Officials at the University of Pittsburgh attempted to shut down a Students for Justice in Palestine (SJP) event featuring slam poet Remi Kanazi and journalist Joseph Dana on 2 November, according to student organizers. The university police also forcibly prevented members of the public who had taken part in an Occupy Pittsburgh march from attending the event.

The university initially ordered the event shut down prompting the speakers to decide to continue it outdoors, but the order was rescinded after University of Pittsburgh SJP leaders demonstrated they had followed all the procedures.

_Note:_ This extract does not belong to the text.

DFT results

PdPtGeSi in #31; GGA-PBEsol; density of states within about 0.4 eV of the Fermi level 0.258 states/eV per atom; energy of mixing from Pt2GeSi and Pd2GeSi in the Pmn21 structure -6.261 meV/atom
NbWS2Se2 in P3m1; GGA-PBEsol; density of states within about 0.4 eV of the Fermi level 0.385 states/eV per atom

The campus newspaper The Pitt News reported that SJP leaders had invited participants in the Occupy Pittsburgh march to the public event “Confronting Apartheid: Voices of the Joint-Struggle.” According to the newspaper:

Students for Justice in Palestine President Ryan Branagan invited the protesters into an SJP event in David Lawrence Hall at 8:30 p.m. following the protest, which was already open to the public. However, Pitt police closed the door to anyone who was not a Pitt student, including Gerhardt [an Iraq war vetaran quoted earlier in the article].

“I think a lot of people just got scared,” Branagan said as to why the police reacted defensively in allowing the protesters to enter the University building for the lecture.

One man was arrested outside of David Lawrence Hall at 9:40 p.m. for failure to leave the building after being told to do so by police.

Pitt Police Chief Tim Delaney said that he needed the proper permit from Students for Justice in Palestine to make sure that the group was allowed to host an event. After Branagan gave Delaney a copy of the permit, he allowed about 10 remaining non-Pitt student protesters to enter the event.

SJP officers provide a fuller account of what happened in this open letter to University of Pittsburgh police chief Tim Delaney and University Executive Vice Chancellor Jerome Cochran:

On Wednesday, November 2nd, Pitt Students for Justice in Palestine (SJP) hosted an event titled Confronting Apartheid: Voices of the Joint Struggle. At 8:30pm in David Lawrence Hall, SJP hosted Israeli journalist Joseph Dana and Palestinian-American slam poet Remi Kanazi. SJP had advertised the event through fliers, social media, and designated it as an event free and open to the public, along with Pitt students and faculty.

We received funding through the Student Government Board and reserved the room from 8:30-11:00pm through the proper methods required by the University of Pittsburgh. This event was specifically advertised to many groups, including the Occupy Pittsburgh movement. Earlier that day SJP had posted on the Occupy Pittsburgh Facebook page inviting them to the event after their solidarity march with Oakland, CA being held on Pitt’s campus.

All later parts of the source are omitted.